# WHAT IS BEING ASKED
Decide whether each of these statements agrees with the email exchange below about mmap and unchunked data in vaex and Arrow, answering yes or no and quoting the deciding words: (a) In the proposed `FixedBuilder class, the data type is of variable width. (b) By default, data in vaex is immutable. (c) The 'empty' hdf5 file that vaex first creates is filled with zeros.

# SELECTED PASSAGE
------
Hello Maarten,

In theory, you could provide a custom mmap-allocator and use the
builder facility. Since the array is still in "build-phase" and not
sealed, it should be fine if mremap changes the pointer address. This
might fail in practice since the allocator is also used for auxiliary
data, e.g. dictionary hash table data in the case of Dictionary type.


Another solution is to create a `FixedBuilder class where
- the number of elements is known
- the data type is of fixed width
- Nullability is know (whether you need an extra buffer).

I think sooner or later we'll need such class.

François

On Tue, Nov 26, 2019 at 10:01 AM Maarten Breddels
<maartenbredd...@gmail.com> wrote:
>
> In vaex I always write the data to hdf5 as 1 large chunk (per column).
> The reason is that it allows the mmapped columns to be exposed as a
> single numpy array (talking numerical data only for now), which many
> people are quite comfortable with.
>
> The strategy for vaex to write unchunked data, is to first create an
> 'empty' hdf5 file (filled with zeros), mmap those huge arrays, and
> write to that in chunks.
>
> This means that in vaex I need to support mutable data (only used
> internally, vaex' default is immutable data like arrow), since I need
> to write to the memory mapped data. It also makes the exporting code
> relatively simple.
>
> I could not find a way in Arrow to get something similar done, at
> least not without having a single pa.array instance for each column. I
> think Arrow's mindset is that you should just use chunks right? Or is
> this also something that can be considered for Arrow?
>
> An alternative would be to implement Arrow in hdf5, which I basically
> do now in vaex (with limited support). Again, I'm wondering if there
> is there an interest in storing arrow data in hdf5 from the Arrow
> community?
------
# PROVIDED DATA
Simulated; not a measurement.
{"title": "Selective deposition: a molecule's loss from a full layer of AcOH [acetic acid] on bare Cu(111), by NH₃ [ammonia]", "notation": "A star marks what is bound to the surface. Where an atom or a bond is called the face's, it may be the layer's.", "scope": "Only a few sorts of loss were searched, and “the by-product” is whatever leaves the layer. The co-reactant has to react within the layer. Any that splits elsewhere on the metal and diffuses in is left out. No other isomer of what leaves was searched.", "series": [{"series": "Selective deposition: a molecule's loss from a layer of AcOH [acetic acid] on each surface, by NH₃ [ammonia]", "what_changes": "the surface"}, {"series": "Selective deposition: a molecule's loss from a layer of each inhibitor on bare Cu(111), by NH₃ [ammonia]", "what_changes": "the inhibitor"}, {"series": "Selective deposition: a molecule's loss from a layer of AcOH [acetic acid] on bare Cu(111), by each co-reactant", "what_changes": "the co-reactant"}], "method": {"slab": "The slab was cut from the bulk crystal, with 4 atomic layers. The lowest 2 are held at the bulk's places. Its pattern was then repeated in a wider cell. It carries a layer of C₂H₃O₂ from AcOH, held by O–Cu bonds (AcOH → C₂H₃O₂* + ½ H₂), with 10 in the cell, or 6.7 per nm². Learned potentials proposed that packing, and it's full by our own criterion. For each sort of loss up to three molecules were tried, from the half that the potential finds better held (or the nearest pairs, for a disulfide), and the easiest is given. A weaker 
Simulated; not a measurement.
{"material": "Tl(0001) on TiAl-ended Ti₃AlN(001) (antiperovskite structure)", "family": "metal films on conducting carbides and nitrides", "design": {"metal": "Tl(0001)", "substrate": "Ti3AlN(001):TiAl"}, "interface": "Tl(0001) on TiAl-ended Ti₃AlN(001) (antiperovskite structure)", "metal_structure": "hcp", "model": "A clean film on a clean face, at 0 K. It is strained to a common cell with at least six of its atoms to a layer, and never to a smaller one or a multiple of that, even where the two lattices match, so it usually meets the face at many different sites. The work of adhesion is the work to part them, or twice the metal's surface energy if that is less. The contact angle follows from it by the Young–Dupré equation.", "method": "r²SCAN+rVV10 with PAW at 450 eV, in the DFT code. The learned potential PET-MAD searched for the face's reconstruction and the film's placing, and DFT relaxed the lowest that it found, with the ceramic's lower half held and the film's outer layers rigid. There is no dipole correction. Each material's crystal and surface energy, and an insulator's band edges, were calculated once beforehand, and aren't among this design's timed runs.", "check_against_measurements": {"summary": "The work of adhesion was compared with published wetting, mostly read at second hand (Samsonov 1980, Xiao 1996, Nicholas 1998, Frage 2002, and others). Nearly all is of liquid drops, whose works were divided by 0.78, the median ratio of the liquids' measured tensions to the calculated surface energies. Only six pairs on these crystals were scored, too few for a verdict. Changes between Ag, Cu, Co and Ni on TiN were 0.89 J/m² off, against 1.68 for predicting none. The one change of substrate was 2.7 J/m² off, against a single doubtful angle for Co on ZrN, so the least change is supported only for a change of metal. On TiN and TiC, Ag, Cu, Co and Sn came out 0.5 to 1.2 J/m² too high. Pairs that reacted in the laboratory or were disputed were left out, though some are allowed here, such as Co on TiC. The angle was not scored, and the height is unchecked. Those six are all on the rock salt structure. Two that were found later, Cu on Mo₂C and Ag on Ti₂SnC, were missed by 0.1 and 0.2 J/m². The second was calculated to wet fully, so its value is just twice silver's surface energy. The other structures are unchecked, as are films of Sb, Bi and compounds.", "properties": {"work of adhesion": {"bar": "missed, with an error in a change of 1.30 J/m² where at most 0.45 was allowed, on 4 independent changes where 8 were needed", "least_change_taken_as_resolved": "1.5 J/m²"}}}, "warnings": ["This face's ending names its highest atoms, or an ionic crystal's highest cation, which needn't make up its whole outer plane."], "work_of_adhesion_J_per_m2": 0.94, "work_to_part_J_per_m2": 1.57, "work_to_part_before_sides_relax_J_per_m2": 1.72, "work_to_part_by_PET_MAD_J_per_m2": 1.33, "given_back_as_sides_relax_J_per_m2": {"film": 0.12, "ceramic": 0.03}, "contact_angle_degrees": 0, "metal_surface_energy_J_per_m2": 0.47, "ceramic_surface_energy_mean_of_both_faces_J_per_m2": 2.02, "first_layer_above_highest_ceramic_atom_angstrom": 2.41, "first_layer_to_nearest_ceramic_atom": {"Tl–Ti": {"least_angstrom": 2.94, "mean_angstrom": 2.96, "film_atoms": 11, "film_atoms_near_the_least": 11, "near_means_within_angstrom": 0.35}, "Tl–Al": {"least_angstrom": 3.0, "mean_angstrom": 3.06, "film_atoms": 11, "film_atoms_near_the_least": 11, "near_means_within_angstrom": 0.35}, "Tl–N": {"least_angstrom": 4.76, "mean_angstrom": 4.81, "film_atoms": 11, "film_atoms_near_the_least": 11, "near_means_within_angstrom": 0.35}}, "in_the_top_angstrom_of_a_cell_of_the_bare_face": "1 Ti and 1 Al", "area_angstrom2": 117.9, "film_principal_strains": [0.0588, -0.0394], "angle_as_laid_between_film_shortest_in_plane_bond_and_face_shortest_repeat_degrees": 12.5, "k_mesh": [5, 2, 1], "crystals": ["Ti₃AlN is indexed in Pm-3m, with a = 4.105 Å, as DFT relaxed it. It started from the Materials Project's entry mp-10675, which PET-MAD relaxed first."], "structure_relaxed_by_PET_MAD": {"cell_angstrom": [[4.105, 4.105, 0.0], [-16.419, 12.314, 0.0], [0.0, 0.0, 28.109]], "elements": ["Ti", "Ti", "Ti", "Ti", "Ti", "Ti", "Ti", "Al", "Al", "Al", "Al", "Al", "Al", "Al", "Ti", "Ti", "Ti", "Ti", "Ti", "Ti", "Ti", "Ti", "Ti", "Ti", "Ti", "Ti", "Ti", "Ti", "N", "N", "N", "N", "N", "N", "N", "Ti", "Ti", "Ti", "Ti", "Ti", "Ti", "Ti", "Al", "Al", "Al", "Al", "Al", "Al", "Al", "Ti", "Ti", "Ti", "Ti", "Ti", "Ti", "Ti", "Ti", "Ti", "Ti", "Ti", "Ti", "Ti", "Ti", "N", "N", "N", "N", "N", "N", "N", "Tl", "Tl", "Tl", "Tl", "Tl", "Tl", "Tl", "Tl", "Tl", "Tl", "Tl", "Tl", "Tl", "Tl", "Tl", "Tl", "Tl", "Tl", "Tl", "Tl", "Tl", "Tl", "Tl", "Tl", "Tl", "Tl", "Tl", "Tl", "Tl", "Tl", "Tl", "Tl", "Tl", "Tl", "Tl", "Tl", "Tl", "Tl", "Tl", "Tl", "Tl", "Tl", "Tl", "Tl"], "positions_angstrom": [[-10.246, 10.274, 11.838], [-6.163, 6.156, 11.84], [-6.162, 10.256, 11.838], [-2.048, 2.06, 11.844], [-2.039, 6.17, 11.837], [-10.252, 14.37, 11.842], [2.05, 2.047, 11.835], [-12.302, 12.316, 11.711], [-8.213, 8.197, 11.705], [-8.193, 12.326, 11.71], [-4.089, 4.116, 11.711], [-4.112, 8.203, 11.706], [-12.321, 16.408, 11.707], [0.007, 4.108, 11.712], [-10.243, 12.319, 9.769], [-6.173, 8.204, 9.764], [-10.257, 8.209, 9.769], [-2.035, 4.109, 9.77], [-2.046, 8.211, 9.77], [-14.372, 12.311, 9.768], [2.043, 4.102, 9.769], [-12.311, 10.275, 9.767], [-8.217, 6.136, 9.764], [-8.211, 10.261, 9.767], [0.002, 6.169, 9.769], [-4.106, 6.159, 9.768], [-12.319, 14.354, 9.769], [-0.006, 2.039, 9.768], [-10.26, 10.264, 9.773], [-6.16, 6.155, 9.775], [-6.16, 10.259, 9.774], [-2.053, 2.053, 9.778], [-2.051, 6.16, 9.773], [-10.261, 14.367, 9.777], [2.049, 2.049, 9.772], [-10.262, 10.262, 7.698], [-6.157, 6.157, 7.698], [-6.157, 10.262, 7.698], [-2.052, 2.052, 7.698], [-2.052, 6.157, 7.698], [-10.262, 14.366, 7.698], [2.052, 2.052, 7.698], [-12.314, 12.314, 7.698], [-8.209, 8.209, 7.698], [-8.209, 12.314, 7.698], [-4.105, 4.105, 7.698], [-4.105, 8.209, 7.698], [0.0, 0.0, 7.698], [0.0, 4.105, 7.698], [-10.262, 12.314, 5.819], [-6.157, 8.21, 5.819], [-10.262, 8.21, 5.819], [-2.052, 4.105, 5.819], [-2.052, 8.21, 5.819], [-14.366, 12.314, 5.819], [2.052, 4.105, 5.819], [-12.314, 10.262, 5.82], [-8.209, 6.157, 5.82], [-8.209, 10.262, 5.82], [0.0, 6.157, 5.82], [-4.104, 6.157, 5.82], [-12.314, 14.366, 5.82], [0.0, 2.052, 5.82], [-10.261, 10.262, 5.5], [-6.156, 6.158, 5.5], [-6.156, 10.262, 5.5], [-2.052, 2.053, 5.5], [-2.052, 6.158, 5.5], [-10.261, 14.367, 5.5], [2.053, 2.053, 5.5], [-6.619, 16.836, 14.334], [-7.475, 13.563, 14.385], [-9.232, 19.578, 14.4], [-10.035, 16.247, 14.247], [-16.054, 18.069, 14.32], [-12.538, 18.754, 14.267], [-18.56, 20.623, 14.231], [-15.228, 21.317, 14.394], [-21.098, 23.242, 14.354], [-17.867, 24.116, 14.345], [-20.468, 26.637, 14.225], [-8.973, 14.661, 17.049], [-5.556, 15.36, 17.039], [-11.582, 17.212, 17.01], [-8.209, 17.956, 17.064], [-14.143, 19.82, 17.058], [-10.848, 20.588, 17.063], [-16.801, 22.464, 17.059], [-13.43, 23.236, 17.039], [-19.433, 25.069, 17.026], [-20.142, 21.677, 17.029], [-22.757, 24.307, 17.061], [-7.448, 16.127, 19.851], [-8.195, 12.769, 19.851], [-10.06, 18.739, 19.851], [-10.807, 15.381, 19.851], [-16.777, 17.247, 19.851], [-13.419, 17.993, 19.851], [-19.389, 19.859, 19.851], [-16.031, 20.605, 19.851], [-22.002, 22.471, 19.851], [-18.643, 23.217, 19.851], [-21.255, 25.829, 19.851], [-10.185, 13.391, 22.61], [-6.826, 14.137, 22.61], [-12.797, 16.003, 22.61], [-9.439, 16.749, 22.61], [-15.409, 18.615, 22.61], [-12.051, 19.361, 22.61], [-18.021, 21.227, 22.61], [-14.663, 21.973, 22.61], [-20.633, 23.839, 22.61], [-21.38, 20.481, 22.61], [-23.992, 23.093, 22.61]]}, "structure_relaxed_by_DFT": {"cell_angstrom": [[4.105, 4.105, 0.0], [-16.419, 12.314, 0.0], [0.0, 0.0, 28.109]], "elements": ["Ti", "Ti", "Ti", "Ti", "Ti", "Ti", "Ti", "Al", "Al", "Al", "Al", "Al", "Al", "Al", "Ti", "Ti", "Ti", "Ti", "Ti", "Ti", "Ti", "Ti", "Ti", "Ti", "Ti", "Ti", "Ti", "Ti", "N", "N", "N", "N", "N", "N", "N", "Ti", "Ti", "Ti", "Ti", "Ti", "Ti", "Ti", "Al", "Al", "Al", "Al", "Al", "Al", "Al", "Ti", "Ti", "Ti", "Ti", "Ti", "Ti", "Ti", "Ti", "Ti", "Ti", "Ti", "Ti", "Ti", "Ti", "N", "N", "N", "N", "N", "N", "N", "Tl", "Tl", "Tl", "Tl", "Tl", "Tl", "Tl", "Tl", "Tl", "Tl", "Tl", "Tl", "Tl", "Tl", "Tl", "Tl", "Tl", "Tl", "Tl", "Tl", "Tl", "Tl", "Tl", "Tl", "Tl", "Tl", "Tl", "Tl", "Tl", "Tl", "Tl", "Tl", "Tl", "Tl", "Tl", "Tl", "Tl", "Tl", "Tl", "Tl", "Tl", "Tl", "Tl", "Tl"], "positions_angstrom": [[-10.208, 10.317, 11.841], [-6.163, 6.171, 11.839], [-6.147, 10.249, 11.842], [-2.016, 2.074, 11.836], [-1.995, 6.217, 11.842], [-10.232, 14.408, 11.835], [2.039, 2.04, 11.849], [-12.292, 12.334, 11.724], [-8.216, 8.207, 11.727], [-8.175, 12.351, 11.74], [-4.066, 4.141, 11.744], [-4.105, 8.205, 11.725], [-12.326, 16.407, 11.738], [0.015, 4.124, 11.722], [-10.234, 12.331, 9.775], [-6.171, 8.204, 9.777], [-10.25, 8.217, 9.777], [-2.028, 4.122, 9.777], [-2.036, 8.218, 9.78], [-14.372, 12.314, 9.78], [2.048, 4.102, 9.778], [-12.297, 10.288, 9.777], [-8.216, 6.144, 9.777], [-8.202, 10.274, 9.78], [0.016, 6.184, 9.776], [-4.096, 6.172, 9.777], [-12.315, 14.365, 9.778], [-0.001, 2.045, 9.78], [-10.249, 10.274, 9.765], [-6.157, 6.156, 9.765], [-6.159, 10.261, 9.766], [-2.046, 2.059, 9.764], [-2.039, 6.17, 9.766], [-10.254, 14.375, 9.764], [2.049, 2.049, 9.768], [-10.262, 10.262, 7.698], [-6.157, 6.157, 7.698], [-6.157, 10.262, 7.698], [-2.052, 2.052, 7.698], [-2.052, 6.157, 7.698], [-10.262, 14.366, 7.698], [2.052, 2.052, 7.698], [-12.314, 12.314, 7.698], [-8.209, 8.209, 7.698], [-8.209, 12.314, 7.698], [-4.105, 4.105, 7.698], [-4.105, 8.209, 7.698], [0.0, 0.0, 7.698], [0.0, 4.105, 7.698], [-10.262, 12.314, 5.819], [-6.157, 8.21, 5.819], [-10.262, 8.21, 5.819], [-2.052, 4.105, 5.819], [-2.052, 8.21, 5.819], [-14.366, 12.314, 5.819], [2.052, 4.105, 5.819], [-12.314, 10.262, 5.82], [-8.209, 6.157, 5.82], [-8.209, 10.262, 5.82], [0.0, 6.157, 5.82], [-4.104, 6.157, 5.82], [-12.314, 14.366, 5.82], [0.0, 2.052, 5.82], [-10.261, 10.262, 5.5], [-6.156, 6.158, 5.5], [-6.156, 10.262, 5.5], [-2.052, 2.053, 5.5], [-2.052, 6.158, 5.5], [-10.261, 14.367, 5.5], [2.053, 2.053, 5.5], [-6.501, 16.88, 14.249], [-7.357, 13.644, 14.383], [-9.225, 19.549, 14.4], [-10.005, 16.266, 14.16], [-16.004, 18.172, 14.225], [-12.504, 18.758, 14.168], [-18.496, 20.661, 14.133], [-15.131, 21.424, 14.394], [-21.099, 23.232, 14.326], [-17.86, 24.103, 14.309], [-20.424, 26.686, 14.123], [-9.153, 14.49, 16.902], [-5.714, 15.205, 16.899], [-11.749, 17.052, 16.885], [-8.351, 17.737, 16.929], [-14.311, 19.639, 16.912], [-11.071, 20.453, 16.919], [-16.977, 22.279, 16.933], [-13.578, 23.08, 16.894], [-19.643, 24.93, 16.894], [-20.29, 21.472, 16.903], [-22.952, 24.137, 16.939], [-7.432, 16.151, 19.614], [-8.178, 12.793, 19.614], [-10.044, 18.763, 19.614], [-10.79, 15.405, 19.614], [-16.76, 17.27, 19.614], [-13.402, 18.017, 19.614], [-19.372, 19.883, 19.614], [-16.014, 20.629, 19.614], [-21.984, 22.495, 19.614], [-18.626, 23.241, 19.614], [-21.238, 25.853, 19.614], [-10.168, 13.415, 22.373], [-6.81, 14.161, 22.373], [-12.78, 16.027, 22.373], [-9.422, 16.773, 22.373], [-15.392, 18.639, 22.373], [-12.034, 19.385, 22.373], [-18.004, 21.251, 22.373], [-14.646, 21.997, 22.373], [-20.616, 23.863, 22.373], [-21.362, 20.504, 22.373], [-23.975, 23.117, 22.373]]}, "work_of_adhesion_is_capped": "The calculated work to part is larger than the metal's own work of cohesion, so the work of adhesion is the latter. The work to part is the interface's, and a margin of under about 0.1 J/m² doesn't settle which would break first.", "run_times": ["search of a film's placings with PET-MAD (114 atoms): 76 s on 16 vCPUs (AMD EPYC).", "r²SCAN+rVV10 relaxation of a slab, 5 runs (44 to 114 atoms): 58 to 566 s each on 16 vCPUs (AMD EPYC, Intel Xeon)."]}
------
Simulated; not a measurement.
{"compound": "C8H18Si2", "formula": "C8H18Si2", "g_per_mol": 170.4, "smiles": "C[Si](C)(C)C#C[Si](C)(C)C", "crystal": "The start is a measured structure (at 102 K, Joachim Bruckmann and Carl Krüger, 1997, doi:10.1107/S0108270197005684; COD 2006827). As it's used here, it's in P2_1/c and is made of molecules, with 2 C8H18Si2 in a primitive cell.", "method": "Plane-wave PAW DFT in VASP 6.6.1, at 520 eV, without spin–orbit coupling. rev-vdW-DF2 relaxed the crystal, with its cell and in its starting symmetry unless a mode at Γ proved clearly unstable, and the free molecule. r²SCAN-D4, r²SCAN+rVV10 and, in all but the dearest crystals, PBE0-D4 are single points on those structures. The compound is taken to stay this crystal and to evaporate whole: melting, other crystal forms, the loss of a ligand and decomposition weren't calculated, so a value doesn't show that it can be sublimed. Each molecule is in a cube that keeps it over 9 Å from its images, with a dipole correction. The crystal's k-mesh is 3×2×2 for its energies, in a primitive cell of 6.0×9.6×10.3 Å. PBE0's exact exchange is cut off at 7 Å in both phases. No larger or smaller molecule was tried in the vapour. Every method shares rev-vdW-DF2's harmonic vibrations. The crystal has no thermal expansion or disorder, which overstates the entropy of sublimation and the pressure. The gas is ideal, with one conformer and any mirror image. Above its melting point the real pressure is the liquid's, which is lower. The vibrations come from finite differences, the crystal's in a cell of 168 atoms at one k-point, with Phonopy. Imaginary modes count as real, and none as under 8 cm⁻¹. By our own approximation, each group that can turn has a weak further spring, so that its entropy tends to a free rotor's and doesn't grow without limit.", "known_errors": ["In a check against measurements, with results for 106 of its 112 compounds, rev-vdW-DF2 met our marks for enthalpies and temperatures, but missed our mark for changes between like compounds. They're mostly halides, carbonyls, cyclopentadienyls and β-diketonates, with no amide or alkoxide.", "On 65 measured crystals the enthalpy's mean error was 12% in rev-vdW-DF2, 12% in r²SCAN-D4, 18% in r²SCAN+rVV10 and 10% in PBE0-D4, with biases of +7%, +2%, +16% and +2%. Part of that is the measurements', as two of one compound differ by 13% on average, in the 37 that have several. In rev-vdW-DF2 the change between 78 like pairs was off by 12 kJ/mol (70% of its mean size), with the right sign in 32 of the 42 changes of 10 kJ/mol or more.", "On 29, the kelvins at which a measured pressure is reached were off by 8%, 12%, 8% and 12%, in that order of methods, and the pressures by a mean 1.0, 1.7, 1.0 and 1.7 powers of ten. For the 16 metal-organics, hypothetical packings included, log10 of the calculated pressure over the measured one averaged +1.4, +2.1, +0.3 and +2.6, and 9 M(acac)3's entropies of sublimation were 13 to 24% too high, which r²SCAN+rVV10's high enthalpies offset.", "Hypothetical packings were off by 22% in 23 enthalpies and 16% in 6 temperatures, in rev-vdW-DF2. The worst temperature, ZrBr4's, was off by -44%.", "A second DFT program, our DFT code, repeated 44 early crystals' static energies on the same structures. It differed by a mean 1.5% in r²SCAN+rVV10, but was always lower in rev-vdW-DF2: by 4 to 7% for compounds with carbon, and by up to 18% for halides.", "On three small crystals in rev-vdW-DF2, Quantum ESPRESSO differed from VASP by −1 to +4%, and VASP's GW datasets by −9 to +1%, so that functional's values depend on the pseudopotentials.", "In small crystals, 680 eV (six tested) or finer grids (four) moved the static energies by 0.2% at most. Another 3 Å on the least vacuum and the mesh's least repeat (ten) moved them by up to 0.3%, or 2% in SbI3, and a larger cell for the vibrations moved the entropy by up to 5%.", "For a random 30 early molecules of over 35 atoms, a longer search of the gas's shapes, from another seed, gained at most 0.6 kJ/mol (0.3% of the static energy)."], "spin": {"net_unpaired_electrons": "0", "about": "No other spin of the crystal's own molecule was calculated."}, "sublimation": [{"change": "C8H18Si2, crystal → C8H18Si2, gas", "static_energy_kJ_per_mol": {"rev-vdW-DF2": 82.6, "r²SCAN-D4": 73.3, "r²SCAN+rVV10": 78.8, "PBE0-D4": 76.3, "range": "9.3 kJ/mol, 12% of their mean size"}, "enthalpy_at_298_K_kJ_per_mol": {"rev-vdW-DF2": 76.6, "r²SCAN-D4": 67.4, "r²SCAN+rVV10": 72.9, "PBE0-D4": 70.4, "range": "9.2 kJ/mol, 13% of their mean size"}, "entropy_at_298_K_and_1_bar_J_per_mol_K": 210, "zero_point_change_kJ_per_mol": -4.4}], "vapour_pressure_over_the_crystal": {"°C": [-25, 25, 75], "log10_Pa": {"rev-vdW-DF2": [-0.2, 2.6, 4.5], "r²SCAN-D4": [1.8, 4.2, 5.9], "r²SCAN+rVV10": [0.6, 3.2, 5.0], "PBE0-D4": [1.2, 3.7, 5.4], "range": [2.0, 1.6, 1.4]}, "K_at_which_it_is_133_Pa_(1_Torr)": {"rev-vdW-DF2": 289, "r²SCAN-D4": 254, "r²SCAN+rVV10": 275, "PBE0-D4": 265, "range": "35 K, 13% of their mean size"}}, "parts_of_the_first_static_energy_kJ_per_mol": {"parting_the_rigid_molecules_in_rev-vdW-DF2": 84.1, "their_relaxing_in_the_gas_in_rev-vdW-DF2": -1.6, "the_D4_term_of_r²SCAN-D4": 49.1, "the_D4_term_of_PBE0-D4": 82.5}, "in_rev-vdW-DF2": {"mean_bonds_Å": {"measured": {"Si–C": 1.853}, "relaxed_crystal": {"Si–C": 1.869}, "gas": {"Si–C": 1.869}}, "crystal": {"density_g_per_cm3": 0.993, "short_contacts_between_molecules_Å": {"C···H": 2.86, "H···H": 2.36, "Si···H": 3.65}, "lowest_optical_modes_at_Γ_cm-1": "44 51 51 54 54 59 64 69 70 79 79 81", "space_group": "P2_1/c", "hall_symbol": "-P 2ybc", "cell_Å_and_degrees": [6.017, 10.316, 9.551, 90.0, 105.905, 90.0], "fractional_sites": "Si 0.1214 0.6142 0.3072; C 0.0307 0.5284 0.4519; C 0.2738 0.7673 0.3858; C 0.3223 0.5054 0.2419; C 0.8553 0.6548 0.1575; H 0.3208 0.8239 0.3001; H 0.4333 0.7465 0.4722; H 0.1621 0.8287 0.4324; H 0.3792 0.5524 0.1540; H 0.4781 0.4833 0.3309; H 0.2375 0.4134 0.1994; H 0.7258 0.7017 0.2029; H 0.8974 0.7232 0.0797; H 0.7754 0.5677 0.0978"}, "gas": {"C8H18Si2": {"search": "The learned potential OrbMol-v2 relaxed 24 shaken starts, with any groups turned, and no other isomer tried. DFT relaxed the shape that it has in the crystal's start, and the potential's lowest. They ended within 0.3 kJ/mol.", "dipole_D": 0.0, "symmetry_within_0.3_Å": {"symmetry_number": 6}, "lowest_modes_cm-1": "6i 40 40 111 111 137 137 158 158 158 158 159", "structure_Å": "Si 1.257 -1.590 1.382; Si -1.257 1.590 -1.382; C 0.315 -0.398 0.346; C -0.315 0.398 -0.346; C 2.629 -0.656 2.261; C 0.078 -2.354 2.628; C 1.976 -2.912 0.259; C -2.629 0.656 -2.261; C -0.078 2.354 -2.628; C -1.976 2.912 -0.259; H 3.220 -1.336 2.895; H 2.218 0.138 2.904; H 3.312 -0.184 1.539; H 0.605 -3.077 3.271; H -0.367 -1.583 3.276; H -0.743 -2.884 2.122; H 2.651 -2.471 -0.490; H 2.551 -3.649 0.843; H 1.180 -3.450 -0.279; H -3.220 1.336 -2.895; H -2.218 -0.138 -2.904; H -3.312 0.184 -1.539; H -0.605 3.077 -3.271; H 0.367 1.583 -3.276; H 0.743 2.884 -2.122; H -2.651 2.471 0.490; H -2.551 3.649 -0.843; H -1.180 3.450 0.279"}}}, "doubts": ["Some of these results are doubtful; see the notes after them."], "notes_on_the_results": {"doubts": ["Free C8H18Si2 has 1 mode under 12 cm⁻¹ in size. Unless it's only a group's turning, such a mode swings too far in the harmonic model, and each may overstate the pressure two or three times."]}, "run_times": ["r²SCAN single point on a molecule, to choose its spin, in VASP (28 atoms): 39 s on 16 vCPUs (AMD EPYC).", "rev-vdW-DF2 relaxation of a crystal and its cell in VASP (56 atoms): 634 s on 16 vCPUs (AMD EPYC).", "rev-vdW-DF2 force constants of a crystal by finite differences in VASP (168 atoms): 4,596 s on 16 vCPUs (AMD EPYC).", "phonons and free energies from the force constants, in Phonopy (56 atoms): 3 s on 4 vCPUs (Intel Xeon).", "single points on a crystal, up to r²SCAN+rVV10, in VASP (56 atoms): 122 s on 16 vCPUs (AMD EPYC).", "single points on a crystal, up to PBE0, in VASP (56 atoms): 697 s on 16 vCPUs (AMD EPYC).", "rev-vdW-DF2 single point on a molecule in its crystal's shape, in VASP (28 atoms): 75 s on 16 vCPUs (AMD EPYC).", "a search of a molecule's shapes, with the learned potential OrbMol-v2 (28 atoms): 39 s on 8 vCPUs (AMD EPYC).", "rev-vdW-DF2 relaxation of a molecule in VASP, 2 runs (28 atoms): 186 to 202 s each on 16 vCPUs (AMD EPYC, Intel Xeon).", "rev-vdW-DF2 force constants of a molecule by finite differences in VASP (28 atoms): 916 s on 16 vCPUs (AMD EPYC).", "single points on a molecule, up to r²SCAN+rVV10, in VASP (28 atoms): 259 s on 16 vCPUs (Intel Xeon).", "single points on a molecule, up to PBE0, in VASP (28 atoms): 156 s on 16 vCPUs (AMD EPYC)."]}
------
# WRITTEN ANSWER
(a) No: "the data type is of fixed width". (b) Yes: "vaex' default is immutable data like arrow". (c) Yes: "filled with zeros".